From the entries below, retype only the lines from the one with "When initially clean" through the one with "When a free", exactly as written.

Stored items

----------------------------------------

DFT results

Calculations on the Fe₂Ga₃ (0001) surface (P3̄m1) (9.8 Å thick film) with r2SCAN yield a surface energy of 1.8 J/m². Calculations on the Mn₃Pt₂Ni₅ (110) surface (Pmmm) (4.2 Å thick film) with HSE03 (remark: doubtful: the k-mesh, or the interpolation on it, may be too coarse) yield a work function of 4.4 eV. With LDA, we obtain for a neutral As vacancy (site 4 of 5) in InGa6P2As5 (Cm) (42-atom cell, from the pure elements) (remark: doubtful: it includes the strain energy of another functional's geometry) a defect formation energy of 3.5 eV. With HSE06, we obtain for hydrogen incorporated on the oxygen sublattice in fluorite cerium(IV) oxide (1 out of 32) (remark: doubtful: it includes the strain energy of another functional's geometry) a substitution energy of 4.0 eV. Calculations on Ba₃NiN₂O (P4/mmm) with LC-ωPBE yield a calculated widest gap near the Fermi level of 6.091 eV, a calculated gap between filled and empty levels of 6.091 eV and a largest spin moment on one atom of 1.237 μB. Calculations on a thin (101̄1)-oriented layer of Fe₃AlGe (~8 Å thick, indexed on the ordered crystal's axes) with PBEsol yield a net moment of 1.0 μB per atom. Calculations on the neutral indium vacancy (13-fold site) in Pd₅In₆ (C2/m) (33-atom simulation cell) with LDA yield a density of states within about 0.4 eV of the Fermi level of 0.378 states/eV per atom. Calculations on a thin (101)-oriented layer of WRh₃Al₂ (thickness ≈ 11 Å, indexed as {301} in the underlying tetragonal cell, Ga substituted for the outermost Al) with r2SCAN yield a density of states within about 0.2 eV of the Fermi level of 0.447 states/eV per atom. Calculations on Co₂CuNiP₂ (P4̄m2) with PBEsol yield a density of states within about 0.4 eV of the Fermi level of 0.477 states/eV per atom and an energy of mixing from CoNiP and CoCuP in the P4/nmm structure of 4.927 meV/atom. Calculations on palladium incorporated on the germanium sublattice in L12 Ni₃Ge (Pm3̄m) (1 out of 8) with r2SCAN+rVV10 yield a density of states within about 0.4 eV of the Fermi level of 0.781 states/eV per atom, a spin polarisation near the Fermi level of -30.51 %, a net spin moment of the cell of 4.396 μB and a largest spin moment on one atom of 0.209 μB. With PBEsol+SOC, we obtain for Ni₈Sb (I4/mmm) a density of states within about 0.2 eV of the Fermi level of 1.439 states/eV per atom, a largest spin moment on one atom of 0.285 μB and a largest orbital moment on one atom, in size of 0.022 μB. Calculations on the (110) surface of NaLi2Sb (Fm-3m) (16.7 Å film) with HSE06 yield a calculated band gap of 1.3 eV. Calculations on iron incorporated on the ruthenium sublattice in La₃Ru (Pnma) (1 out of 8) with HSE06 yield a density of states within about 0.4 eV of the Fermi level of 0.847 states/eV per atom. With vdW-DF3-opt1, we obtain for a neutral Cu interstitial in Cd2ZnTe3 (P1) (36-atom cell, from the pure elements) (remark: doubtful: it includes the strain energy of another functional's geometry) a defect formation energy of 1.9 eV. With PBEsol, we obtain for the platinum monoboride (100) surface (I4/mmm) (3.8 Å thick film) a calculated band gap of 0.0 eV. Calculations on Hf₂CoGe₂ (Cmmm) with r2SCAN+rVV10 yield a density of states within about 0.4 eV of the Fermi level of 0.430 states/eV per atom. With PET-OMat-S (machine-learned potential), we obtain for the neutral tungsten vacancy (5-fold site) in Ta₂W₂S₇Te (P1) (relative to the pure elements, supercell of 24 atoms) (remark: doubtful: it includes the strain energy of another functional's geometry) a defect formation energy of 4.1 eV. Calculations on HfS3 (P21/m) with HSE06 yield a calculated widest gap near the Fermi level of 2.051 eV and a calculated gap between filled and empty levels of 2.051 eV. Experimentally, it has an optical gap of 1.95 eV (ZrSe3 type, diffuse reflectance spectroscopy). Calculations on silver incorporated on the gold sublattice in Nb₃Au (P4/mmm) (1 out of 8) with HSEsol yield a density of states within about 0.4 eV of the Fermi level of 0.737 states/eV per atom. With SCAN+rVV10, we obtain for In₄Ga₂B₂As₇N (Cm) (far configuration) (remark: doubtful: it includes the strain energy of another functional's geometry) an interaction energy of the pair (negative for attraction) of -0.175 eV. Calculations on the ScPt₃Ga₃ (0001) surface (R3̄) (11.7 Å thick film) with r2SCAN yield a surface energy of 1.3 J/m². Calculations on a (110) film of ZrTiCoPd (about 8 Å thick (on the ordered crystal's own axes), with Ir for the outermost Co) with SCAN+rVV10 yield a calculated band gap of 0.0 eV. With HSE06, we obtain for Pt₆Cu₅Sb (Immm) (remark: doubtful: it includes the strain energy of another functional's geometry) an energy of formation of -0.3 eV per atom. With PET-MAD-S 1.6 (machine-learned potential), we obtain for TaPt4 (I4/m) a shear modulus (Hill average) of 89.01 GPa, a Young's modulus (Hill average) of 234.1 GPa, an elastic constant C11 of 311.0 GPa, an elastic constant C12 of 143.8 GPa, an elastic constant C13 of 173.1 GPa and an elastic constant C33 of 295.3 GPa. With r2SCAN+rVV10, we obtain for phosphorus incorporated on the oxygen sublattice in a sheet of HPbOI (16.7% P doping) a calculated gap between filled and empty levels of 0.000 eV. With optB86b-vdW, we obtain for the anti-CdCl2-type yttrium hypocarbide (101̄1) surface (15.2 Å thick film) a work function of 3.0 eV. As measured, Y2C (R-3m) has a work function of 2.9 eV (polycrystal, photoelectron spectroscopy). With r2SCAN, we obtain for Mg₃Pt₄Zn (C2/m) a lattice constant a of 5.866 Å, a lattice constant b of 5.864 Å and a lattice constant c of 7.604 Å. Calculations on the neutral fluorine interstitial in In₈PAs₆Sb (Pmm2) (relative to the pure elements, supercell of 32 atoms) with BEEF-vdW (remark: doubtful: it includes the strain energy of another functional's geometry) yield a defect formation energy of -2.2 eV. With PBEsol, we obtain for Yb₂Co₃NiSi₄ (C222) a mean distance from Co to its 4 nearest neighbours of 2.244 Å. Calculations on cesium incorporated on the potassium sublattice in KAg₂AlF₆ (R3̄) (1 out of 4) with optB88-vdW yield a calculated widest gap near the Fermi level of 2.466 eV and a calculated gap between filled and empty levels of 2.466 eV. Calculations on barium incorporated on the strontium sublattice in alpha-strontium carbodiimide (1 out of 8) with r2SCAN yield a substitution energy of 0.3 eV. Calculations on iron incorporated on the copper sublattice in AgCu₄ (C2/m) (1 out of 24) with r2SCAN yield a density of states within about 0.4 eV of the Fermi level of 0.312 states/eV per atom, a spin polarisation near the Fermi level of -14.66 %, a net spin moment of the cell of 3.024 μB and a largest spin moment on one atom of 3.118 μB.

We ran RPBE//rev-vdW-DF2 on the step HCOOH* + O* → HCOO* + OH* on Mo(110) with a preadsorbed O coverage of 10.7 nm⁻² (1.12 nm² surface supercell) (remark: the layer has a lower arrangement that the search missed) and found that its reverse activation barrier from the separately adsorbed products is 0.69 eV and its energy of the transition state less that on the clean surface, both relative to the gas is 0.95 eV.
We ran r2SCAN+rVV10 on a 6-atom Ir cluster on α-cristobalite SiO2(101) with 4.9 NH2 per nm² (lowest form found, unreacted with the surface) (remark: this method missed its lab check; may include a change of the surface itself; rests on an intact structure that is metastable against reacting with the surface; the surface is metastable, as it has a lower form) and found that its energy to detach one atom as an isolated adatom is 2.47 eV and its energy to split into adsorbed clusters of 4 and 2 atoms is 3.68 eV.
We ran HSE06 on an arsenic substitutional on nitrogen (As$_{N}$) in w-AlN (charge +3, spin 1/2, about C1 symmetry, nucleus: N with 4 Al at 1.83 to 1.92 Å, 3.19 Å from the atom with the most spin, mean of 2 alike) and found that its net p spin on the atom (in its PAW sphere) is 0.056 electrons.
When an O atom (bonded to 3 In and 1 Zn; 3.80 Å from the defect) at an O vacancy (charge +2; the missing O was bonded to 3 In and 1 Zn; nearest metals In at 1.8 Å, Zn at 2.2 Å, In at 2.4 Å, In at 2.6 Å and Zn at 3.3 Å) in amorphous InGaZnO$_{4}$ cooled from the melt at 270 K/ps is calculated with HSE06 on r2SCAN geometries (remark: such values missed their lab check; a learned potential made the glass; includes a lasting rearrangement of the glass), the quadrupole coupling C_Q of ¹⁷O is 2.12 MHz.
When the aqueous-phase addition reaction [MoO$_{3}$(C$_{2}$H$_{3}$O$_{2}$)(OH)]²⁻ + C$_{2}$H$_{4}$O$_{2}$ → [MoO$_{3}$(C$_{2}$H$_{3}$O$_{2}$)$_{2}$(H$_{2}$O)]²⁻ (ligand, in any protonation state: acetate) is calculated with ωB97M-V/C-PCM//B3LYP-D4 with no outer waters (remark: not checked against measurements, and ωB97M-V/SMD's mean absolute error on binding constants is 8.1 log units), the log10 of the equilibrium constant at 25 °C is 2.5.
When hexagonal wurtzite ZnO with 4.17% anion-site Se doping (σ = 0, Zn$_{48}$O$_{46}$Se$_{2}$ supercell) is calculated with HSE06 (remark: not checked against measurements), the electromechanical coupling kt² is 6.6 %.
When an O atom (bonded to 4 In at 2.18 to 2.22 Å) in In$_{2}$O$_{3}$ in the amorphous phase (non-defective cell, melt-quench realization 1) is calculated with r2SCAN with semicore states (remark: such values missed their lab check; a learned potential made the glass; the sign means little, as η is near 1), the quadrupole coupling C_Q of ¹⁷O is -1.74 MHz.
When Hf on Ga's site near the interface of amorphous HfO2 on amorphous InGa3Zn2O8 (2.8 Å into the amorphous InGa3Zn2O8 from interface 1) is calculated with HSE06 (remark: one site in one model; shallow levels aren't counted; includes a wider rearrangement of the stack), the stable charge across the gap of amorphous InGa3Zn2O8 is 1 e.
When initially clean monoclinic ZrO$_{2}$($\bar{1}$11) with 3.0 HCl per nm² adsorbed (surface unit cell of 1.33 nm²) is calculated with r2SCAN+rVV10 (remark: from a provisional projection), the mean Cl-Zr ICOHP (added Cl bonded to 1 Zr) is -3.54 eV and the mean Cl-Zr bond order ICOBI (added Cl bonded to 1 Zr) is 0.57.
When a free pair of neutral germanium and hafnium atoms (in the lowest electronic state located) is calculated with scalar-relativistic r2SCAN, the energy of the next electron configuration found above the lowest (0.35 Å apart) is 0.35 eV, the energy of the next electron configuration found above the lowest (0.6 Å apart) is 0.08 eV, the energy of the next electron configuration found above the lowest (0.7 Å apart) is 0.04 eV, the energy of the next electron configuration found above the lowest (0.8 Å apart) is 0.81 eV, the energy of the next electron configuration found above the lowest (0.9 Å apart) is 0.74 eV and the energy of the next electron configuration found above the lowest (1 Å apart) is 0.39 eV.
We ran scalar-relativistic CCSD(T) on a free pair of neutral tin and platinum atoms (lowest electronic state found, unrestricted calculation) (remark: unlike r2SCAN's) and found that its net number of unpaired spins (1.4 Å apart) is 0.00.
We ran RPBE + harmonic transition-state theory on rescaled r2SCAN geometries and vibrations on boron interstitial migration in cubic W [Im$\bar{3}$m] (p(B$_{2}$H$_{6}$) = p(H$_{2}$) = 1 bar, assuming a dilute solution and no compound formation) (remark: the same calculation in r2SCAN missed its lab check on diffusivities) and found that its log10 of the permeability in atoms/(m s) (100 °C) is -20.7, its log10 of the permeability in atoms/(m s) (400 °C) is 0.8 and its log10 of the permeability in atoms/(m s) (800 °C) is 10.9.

----------------------------------------

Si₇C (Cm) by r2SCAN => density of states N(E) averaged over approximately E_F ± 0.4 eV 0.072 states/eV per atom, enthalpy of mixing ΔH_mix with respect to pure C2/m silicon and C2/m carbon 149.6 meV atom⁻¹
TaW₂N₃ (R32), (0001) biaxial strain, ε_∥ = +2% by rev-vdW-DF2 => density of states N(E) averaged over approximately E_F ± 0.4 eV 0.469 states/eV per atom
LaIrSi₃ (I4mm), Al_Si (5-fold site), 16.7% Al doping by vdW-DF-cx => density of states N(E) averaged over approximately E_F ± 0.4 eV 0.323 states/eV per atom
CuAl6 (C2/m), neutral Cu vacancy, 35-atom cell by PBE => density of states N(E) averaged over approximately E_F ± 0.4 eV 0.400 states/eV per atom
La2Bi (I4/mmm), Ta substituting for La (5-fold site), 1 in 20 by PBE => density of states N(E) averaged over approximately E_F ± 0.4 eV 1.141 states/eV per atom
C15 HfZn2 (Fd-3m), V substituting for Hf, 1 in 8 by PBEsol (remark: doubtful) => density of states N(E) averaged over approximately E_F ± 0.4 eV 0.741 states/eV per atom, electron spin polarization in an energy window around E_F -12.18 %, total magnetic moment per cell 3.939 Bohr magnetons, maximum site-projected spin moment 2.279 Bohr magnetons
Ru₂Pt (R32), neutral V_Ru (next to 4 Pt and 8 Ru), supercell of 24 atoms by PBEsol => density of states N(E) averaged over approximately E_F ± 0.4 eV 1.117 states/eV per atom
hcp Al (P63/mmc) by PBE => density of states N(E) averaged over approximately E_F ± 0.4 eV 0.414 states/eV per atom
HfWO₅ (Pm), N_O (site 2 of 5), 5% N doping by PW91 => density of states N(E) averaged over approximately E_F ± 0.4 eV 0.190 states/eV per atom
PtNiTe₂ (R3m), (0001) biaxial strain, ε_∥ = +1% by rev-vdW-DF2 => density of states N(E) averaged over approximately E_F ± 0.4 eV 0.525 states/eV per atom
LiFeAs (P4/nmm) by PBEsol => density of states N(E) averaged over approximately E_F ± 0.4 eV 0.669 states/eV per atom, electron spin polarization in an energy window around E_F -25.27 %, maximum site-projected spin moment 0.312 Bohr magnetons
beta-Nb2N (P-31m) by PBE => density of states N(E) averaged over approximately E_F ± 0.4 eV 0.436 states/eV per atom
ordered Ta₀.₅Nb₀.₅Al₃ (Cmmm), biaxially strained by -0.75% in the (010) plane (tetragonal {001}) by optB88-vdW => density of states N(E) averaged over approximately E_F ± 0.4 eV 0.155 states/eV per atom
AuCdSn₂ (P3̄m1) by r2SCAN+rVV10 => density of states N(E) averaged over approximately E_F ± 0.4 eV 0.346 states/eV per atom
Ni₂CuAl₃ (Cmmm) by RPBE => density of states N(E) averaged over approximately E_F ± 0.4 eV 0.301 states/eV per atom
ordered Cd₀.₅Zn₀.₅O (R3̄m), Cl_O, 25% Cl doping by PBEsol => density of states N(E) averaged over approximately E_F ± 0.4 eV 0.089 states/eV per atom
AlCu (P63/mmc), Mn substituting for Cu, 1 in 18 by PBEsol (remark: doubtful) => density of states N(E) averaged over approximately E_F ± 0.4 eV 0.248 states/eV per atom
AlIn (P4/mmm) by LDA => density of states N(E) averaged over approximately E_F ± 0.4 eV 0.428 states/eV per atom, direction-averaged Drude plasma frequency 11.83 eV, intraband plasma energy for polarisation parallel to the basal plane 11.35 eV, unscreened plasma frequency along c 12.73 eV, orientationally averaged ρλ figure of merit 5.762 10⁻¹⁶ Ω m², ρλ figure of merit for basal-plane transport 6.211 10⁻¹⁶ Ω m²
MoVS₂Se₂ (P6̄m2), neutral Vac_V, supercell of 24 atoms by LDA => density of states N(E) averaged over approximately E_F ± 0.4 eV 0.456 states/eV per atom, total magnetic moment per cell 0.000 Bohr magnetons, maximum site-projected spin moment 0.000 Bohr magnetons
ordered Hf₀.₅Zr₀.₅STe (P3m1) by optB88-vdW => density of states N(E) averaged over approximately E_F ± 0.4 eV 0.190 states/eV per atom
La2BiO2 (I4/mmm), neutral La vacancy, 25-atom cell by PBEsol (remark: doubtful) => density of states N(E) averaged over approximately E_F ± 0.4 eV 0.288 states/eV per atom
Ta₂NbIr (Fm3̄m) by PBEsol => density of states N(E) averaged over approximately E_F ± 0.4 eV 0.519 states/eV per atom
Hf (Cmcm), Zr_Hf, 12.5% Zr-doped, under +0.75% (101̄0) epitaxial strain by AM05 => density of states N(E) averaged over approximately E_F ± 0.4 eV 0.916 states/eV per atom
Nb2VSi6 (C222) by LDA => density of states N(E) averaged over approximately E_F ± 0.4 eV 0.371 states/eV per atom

----------------------------------------

Result |
When initially clean monoclinic ZrO$_{2}$($\bar{1}$11) with 3.0 HCl per nm² adsorbed (surface unit cell of 1.33 nm²) is calculated with r2SCAN+rVV10 (remark: from a provisional projection), the mean Cl-Zr ICOHP (added Cl bonded to 1 Zr) is -3.54 eV and the mean Cl-Zr bond order ICOBI (added Cl bonded to 1 Zr) is 0.57.
When a free pair of neutral germanium and hafnium atoms (in the lowest electronic state located) is calculated with scalar-relativistic r2SCAN, the energy of the next electron configuration found above the lowest (0.35 Å apart) is 0.35 eV, the energy of the next electron configuration found above the lowest (0.6 Å apart) is 0.08 eV, the energy of the next electron configuration found above the lowest (0.7 Å apart) is 0.04 eV, the energy of the next electron configuration found above the lowest (0.8 Å apart) is 0.81 eV, the energy of the next electron configuration found above the lowest (0.9 Å apart) is 0.74 eV and the energy of the next electron configuration found above the lowest (1 Å apart) is 0.39 eV.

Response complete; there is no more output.